A sexual predator is a person seen as obtaining or trying to obtain sexual contact with another person in a metaphorically "predatory" or abusive manner. Analogous to how a predator hunts down its prey, so the sexual predator is thought to "hunt" for his or her sex partners. People who commit sex crimes, such as rape or child sexual abuse, are commonly referred to as sexual predators, particularly in tabloid media or as a power phrase by politicians.
According to the NBC news program Dateline, as of January 2006, law enforcement officials estimate that as many as 50,000 sexual predators are online at any given moment. That number has been cited by Attorney General Alberto Gonzales in speeches touting the dangers of child predators. However, the origins of that figure have been questioned by Legal Times, and Dateline says it will no longer use it. Janis Wolak, of the Crimes against Children Research Center at the University of New Hampshire, found that many parental fears about Internet sex predators are misinterpretations of the danger.
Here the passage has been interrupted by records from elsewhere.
Simulation summary

* tetragonal Ta5Ga3 intermetallic (No. 140), r2SCAN-relaxed structure: r²SCAN + SOC + Boltzmann transport with a constant mean free path (remark: the same calculation in r2SCAN missed its lab check; so anisotropic that a polycrystal's value can lie far from the mean) n_H(295 K) from the magnitude of the mean Hall coefficient 1.34 ×10²² cm⁻³, μ_H(295 K) per nm of mean free path 1.89 cm² V⁻¹ s⁻¹
* orthorhombic Ca2In intermetallic (No. 62), r2SCAN cell and atomic positions, with c > a > b: r²SCAN + Boltzmann transport with a constant mean free path (remark: this method missed its lab check; the bands' parts of the mean Hall coefficient nearly cancel, so unequal scattering could change even its sign) n_H(295 K) from the magnitude of the mean Hall coefficient 1.24 ×10²² cm⁻³, μ_H(295 K) per nm of mean free path 1.25 cm² V⁻¹ s⁻¹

DFT results

Compound & Space group & Functional & Enthalpy of mixing ΔH$_{mix}$ from the I$\bar{4}$2m end members CuInSe$_2$ and CuGaSe$_2$ [meV atom⁻¹] \\
\hline
ordered CuIn$_{0.5}$Ga$_{0.5}$Se$_2$ & #82 & OFR2 & -4.385 \\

1. ordered TiS₁.₅Se₀.₅, sheet, -2% uniaxial strain along a shortest lattice vector: revPBE valence band maximum below the vacuum level 5.8 eV
2. ordered GeS₀.₅Se₀.₅, sheet: r2SCAN meta-GGA valence band maximum below the vacuum level 4.5 eV
3. SnZnO2, sheet: GGA-PBEsol (remark: doubtful) valence band maximum below the vacuum level 6.7 eV
4. SnPtS₄, sheet, +2% biaxial strain in its plane: HSE06@PBE valence band maximum below the vacuum level 6.9 eV
5. In2SeS, sheet: GGA-PBE (remark: doubtful) valence band maximum below the vacuum level 6.4 eV
6. Bi2S3, sheet, -1% biaxial strain in its plane: DFT-LDA valence band maximum below the vacuum level 6.5 eV
7. MoSeTe, sheet, -2.4% biaxial strain in its plane: r2SCAN meta-GGA (remark: doubtful) valence band maximum below the vacuum level 5.7 eV
8. ordered HfSe₁.₅S₀.₅, sheet: HSE06@PBE valence band maximum below the vacuum level 6.0 eV
9. Sb₂OTe₂, sheet, -1.5% biaxial strain in its plane: PBE+D3(BJ) valence band maximum below the vacuum level 4.6 eV
10. NiBr₂, sheet: GGA-PBE valence band maximum below the vacuum level 6.0 eV
11. Bi₂Te₃, sheet, +1% biaxial strain in its plane: PBE0@PBE valence band maximum below the vacuum level 6.0 eV
12. CoCl₂, sheet, +1.2% biaxial strain in its plane: HSE06 hybrid DFT valence band maximum below the vacuum level 8.3 eV
13. ordered SnSe₀.₅Te₀.₅, sheet: GGA-PBEsol valence band maximum below the vacuum level 4.0 eV
14. Sn2SbPCl2, sheet, on the lattice of Sn2AsPCl2: r2SCAN meta-GGA (remark: doubtful) valence band maximum below the vacuum level 5.0 eV
15. W2Se3S, sheet, +2% biaxial strain in its plane: r2SCAN+rVV10 (remark: doubtful) valence band maximum below the vacuum level 5.7 eV
16. As2Se3, sheet: HSE06+D3(BJ) valence band maximum below the vacuum level 5.4 eV
17. PbO, sheet, +0.5% biaxial strain in its plane: GGA-PBEsol valence band maximum below the vacuum level 4.8 eV
18. GaS, sheet, +0.8% uniaxial strain in its plane, at right angles to a shortest lattice vector: revPBE+D3(BJ) valence band maximum below the vacuum level 6.2 eV
19. SnSe₂, sheet, +2.4% uniaxial strain in its plane, at right angles to a shortest lattice vector, other dimensions held: GGA-PBE valence band maximum below the vacuum level 6.1 eV
20. Ge₂SiP₃, sheet, +3% biaxial strain in its plane: GGA-PBE valence band maximum below the vacuum level 5.6 eV
21. ordered ZrSe₁.₅S₀.₅, sheet, -3% biaxial strain in its plane: MS2 valence band maximum below the vacuum level 5.7 eV
22. ZrPtS₃Se, sheet: GGA-PBE (remark: doubtful) valence band maximum below the vacuum level 6.2 eV
23. ZrSnS₂Se₂, sheet, -2% uniaxial strain along a shortest lattice vector: HSE03 (remark: doubtful) valence band maximum below the vacuum level 6.4 eV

FBI Director J. Edgar Hoover is attributed with the first known use of the term in the 1920s. It was popularized in the 1990s by Andrew Vachss and 48 Hours. The word is not found at all in newspapers of 1985 and 1986, but occurs 321 times in 1992, 865 times in 1994, and 924 times in 1995. Some U.S. states have a special status for criminals designated as sexually violent predators, which allows these offenders to be held in prison after their sentence is complete if they are considered to be a risk to the public. They can also be placed on a sex offender list which is viewable by everyone on the Internet.